He eventually became a member of a small group of foreign Resistance members led by Missak Manouchian, an Armenian poet and fellow communist. The fighters carried out attacks on German forces and conducted sabotage in Nazi-occupied France in 1943.

“They were immigrants who had come from countries that were becoming fascist, like Hungary, Romania, Poland, Bulgaria,” Tchakarian said, according to German News Agency Deutsche Welle. “From all those countries, there were immigrants who were kind of hunted out.”

The group, which also included several Jewish members, was broken up in 1944 when 23 of its fighters were captured by German forces and sentenced to death by a military court.

Tchakarian managed to avoid the roundup and escaped to Bordeaux, where he remained active in the Resistance until the end of the war.

The Vichy government, which collaborated with the Nazis, attempted to discredit the group after anger surfaced over the executions, denouncing the fighters as “the army of crime.”

The government’s “Affiche Rouge” or “red poster” focused on the foreign and Jewish origins of the group as part of efforts to turn the populace against the Resistance. A film, titled Army Of Crime, was made about the group in 2009.

Tchakarian, who received multiple medals for his bravery after the war, was granted French citizenship in 1958. He received the Legion of Honor, France’s highest distinction, in 2012.
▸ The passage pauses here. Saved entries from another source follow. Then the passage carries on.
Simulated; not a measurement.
{"formula": "Sc2V4Si3C3", "space_group": "C2/c", "property": "electric field gradients and quadrupole couplings", "method": {"name": "r²SCAN", "program": "dft", "known_error": "In our tests on 74 crystals, 83 quadrupole couplings of various elements lay typically 10% from the measured ones, and within 25% four times in five, though small ones can be far off."}, "notes": ["The gradients are for atoms at rest. Vzz is the tensor's principal value of largest size. A coupling is the size of eQVzz/h, for the isotope's tabulated quadrupole moment Q (Stone, IAEA, INDC(NDS)-0833, 2021). A site's number counts its element's sites in the structure's order."], "structure": {"cell": {"a": 8.998, "b": 5.182, "c": 13.071, "beta": 104.02}, "sites": [["Sc", "8f", 0.0395, 0.0802, 0.8856], ["V", "8f", 0.112, 0.4061, 0.0813], ["V", "8f", 0.2263, 0.422, 0.4186], ["Si", "4e", 0, 0.4303, 0.25], ["Si", "8f", 0.2418, 0.1544, 0.2516], ["C", "4c", 0.25, 0.25, 0], ["C", "8f", 0.0864, 0.2592, 0.4999]], "relaxed_in": "r²SCAN", "starting_structure": "a calculated one from the Open Quantum Materials Database"}, "values": {"sites": {"Sc": {"Vzz_1e21_V_per_m2": -0.8, "asymmetry": 0.44, "isotope": "45Sc", "quadrupole_coupling_size_MHz": 4.26, "highest_NQR_line_MHz": 0.895}, "V1": {"Vzz_1e21_V_per_m2": -1.38, "asymmetry": 0.46, "Vzz_axis": "towards a neighbouring C", "isotope": "51V", "quadrupole_coupling_size_MHz": 1.73, "highest_NQR_line_MHz": 0.363}, "V2": {"Vzz_1e21_V_per_m2": -1.31, "asymmetry": 0.33, "Vzz_axis": "towards a neighbouring C", "isotope": "51V", "quadrupole_coupling_size_MHz": 1.65, "highest_NQR_line_MHz": 0.349}, "Si1": {"Vzz_1e21_V_per_m2": -5.81, "asymmetry": 0.01}, "Si2": {"Vzz_1e21_V_per_m2": -6.0, "asymmetry": 0.07}, "C1": {"Vzz_1e21_V_per_m2": 1.13, "asymmetry": 0.48}, "C2": {"Vzz_1e21_V_per_m2": -0.65, "asymmetry": 0.79}}}, "ground_state": {"method": "r²SCAN", "program": "dft", "energy_above_hull_meV_per_atom": 30, "magnetic_order": "none"}, "notes_on_the_results": {"notes": ["By Löwdin's projections, V1's d orbitals hold 3.93 electrons, and dxy + dx²−y² − (dxz + dyz)/2 − dz² is −0.08, with z along the axis of Vzz; V2's d orbitals hold 3.93 electrons, and dxy + dx²−y² − (dxz + dyz)/2 − dz² is −0.08, with z along the axis of Vzz. These counts move charge from anions to cations, so they compare only between sites with like neighbours, and to about 0.03 electron. A positive imbalance makes Vzz more positive, but uneven p orbitals, which aren't counted, often outweigh it.", "At Sc, Si1, Si2, C1 and C2, a coarser mesh of k-points may change the gradient by up to a quarter, or by 0.04 × 10²¹ V/m² where it is small."]}, "run_times": {"this_property": ["r²SCAN single point with electric field gradients, 2 runs (24 atoms): 14 s (300 k-points) and 74 s (720 k-points) on 16 vCPUs.", "r²SCAN single point (24 atoms, 300 k-points): 19 s on 16 vCPUs (AMD EPYC).", "Together these used 29 vCPU-minutes."]}}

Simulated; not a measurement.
{"formula": "Cu2Zn3", "space_group": "Imma", "property": "orbital make-up of the electronic states", "method": {"name": "r²SCAN, with Löwdin's projections of the states", "program": "our DFT code", "known_error": "In our tests on 61 crystals, our DFT code and VASP agreed within 0.05 eV on a centre and 1 point on a share nine times in ten, but another choice of orbitals often changes a share by 10 to 60% of itself, and typically moves a centre by 0.1 eV, or by 0.3 for an early metal's d and 0.7 for a metal's p."}, "notes": ["Our DFT code projects the states on free atoms' orbitals, made orthogonal by Löwdin's method, and our own script averages over energy, so counts and shares are approximate.", "A shell's centre is the mean energy of the middle 80% of its filled states, over all its element's atoms, and its marks are the means around their 10% and 90% points. Its count includes its share of the bonds, so a formally empty shell has one too.", "In our tests against measurement (in arXiv:1505.05245 and arXiv:2007.11150), r²SCAN put the d states of Zn and Cd 1.6 to 3.2 eV too high.", "Energies are from the Fermi level, and states are counted down to −12 eV, or −17 for Zn 3d. A shell may have gaps between its marks, so its centre is a mean and needn't be a level. Weight in a distant band can pull a mark far out, and the centre too.", "Densities of states are of both spins, and are converged to about 5%, except beside narrow peaks and in dips. Those at the Fermi level are averaged over about 0.1 eV, so beside a steep edge they take in its tail."], "caution": "Some of these results are doubtful; see the notes after them.", "structure": {"cell": {"a": 3.897, "b": 6.234, "c": 11.212}, "sites": [["Cu", "4e", 0, 0.25, 0.1773], ["Cu", "4e", 0, 0.25, 0.4765], ["Zn", "4a", 0, 0, 0], ["Zn", "8h", 0, 0.048, 0.6721]], "relaxed_in": "r²SCAN", "starting_structure": "a calculated one from the Alexandria database"}, "values": {"filled_shells": {"Cu 3d": {"electrons_per_atom": 9.8, "centre_eV": -3.46, "lower_mark_eV": -4.6, "upper_mark_eV": -2.6}, "Zn 3d": {"electrons_per_atom": 10.0, "centre_eV": -7.61, "lower_mark_eV": -8.1, "upper_mark_eV": -7.0}}, "states_at_the_fermi_level_per_eV_per_atom": 0.24, "mean_states_per_eV_per_atom_in_ranges_from_the_fermi_level": {"−1.5 to 0 eV": 0.31, "−0.3 to 0 eV": 0.25, "0 to 0.3 eV": 0.23, "0 to 1.5 eV": 0.24}, "shares_at_the_fermi_level_percent": {"Cu 3d": 10, "Zn 3d": 1, "the rest": 88}, "states_at_the_fermi_level_per_eV_per_atom_of_its_element": {"Cu 3d": 0.062, "Zn 3d": 0.005}}, "ground_state": {"method": "r²SCAN", "program": "our DFT code", "energy_above_hull_meV_per_atom": 70, "magnetic_order": "none"}, "notes_on_the_results": {"notes": ["Within 1.5 eV of the Fermi level the density of states, per eV and atom and averaged over about 0.1 eV, is highest (0.38) at −1.20 eV. Within 1.5 eV of the Fermi level it is lowest (0.19) at the upper end of that range.", "The rest of the states lies in shells that aren't named, such as most elements' outer s, or in no orbital, as between the atoms. At the Fermi level it is so large that the named shells are a poor description. Most metals' empty p shells aren't projected on, so their neighbours' counts and shares take in part of that weight.", "The remaining notes are on the crystal's structure and ground state.", "The crystal's relaxation began in space group C2/c with 10 atoms in the primitive cell, and ended within 0.03 Å of the higher symmetry of space group Imma.", "Another structure of this formula, one from Alexandria in space group Fdd2, lies 10 meV per atom below the crystal."]}, "run_times": {"this_property": ["Our DFT code, r²SCAN single point with density of states (10 atoms, 10×10×10 k-mesh, 18×18×18 k-mesh for the density of states): 71 s on 16 vCPUs (Intel Xeon)."]}}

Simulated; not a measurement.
{"formula": "Sr2Al(CO3)F5", "space_group": "P2_1/c", "property": "band gap", "method": {"name": "HSE06, without phonons or spin–orbit coupling, but for the values that name the coupling", "program": "dft"}, "values": {"band_gap_eV": 7.57, "gap_type": "direct", "valence_top_at": "Γ", "conduction_bottom_at": "Γ", "least_direct_gap_eV": 7.57, "band_gap_with_spin_orbit_eV": 7.57}, "structure": {"cell": {"a": 5.466, "b": 8.672, "c": 13.449, "beta": 105.09}, "sites": [["Sr", "4e", 0.1936, 0.1099, 0.4023], ["Sr", "4e", 0.1949, 0.6394, 0.4112], ["Al", "4e", 0.3016, 0.6286, 0.6685], ["C", "4e", 0.3254, 0.1254, 0.6403], ["O", "4e", 0.0905, 0.1214, 0.589], ["O", "4e", 0.3808, 0.1298, 0.7391], ["O", "4e", 0.4971, 0.1247, 0.5906], ["F", "4e", 0.0115, 0.1285, 0.9304], ["F", "4e", 0.1706, 0.7251, 0.2336], ["F", "4e", 0.1762, 0.0277, 0.2266], ["F", "4e", 0.3884, 0.722, 0.0893], ["F", "4e", 0.4086, 0.0073, 0.0869]], "relaxed_in": "r²SCAN", "starting_structure": "a measured one from the Crystallography Open Database"}, "ground_state": {"method": "r²SCAN", "program": "dft", "energy_above_hull_meV_per_atom": 0, "band_gap_eV": 6.36, "magnetic_order": "none"}, "notes_on_the_results": {"notes": ["Spin–orbit coupling doesn't change the gap in r²SCAN on this structure, and so is taken not to change HSE06's."], "on_the_method": {"known_error": "In our tests on 19 crystals other than halides to which it gave over 6 eV, HSE06 missed the measured gap, mostly an edge of absorption, by 0.65 eV on average, and was usually too narrow."}}, "run_times": {"this_property": ["HSE06 single point with band energies (48 atoms, 18 k-points, bands at 7 k-points): 78 s on 32 vCPUs (AMD EPYC).", "r²SCAN+SOC single point with band energies (48 atoms, 20 k-points, with a search for the band edges over many further k-points): 53 s on 16 vCPUs (AMD EPYC).", "Together these used 56 vCPU-minutes.", "Of these, the runs added for a study of the band edges with spin–orbit coupling (methods run: r²SCAN+SOC) used 14 vCPU-minutes.", "A calculation may also rest on runs that weren't added for it."]}}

President Emmanuel Macron wrote on Twitter that Tchakarian was “a hero of the resistance and an indefatigable witness whose voice sounded strongly right to the end.”

After fighting in the legendary resistance group, Tchakarian’s historical and memorial tasks occupied him for the rest of his long life. He turned his home to an archival center, spoke at colleges and schools about the Nazi occupation of France, and campaigned for the recognition of the Armenians Genocide.

As recently June 18, the former resistance fighter attended a ceremony commemorating the French Resistance, Le Parisien reported.

“I’m sort of the last of the Mohicans, as they say,” Tchakarian said, according to French newspaper Le Figaro.